Global Demand Changes Recycling As We Know It

Posted On Monday July 22, 2019

New regulations in China force North American municipalities to search for domestic solutions

Items waiting to be processed at plant

Since the 80’s kids have learned about the ‘Three R’s” – Reduce, Reuse and Recycle. We collect all our empty single use plastics for our blue bags and place them on the curb on our collection days. But, have you ever wondered where the recyclables go? Or, who even wants them? The answer to both questions is…China.

For over 25 years, China is the largest purchaser of plastic products in the world. In fact, China has imported 45 per cent of the world’s plastic since 1992, and 90 per cent of plastic waste sent to China was in the form of single-use.

What changed?

In 2013, the Government of China launched Operation Green Fence to enforce quality standards around imported materials.

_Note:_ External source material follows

When the neutral Ge_Pt defect (5-fold site) in Ba2CuGe4Pt3 in P-4m2, #115 (30 atoms per supercell, pure elements as reference) is calculated with PET-OMat-S (machine-learned potential), the formation energy is 0.84 eV.
When the neutral V_Zn defect in AgCu3Zn4 in P4/mmm, #123 (32 atoms per supercell, pure elements as reference) is calculated with r²SCAN+SOC (remark: doubtful: it includes the strain energy of another functional's geometry), the formation energy is 1.13 eV.
We ran HSE06 hybrid DFT on the neutral V_Lu defect in Ge2Lu2O7 in C2/m, #12 (33 atoms per supercell, pure elements as reference) (remark: doubtful: it includes the strain energy of another functional's geometry) and found that its formation energy is 16.53 eV.
When the neutral F_i defect in F7InSc2 in Cmmm, #65 (30 atoms per supercell, pure elements as reference) is calculated with HSE06 hybrid DFT, the formation energy is -1.78 eV.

This lead to the National Sword Campaign which brought more restrictions and even bans on specific metals and plastics. China’s new regulations for recycling imported waste have forced municipal recycling programs across North America to search for new ways to deal with plastic waste domestically.

What now?

Canadian plastic recycling companies have come together to lead global change on how plastics are valued, used, recovered, re-used and recycled. The changes to regulation in China could result in increased domestic manufacturing for recyclables here in Canada.

What does this means for you?

Municipalities are taking a difference approach but most have developed strong educational programs that teach residents how to divide waste into: Recycle, Organic and Garbage. The goal is the same: Build strong relationship with processing facilities by offering contamination free products.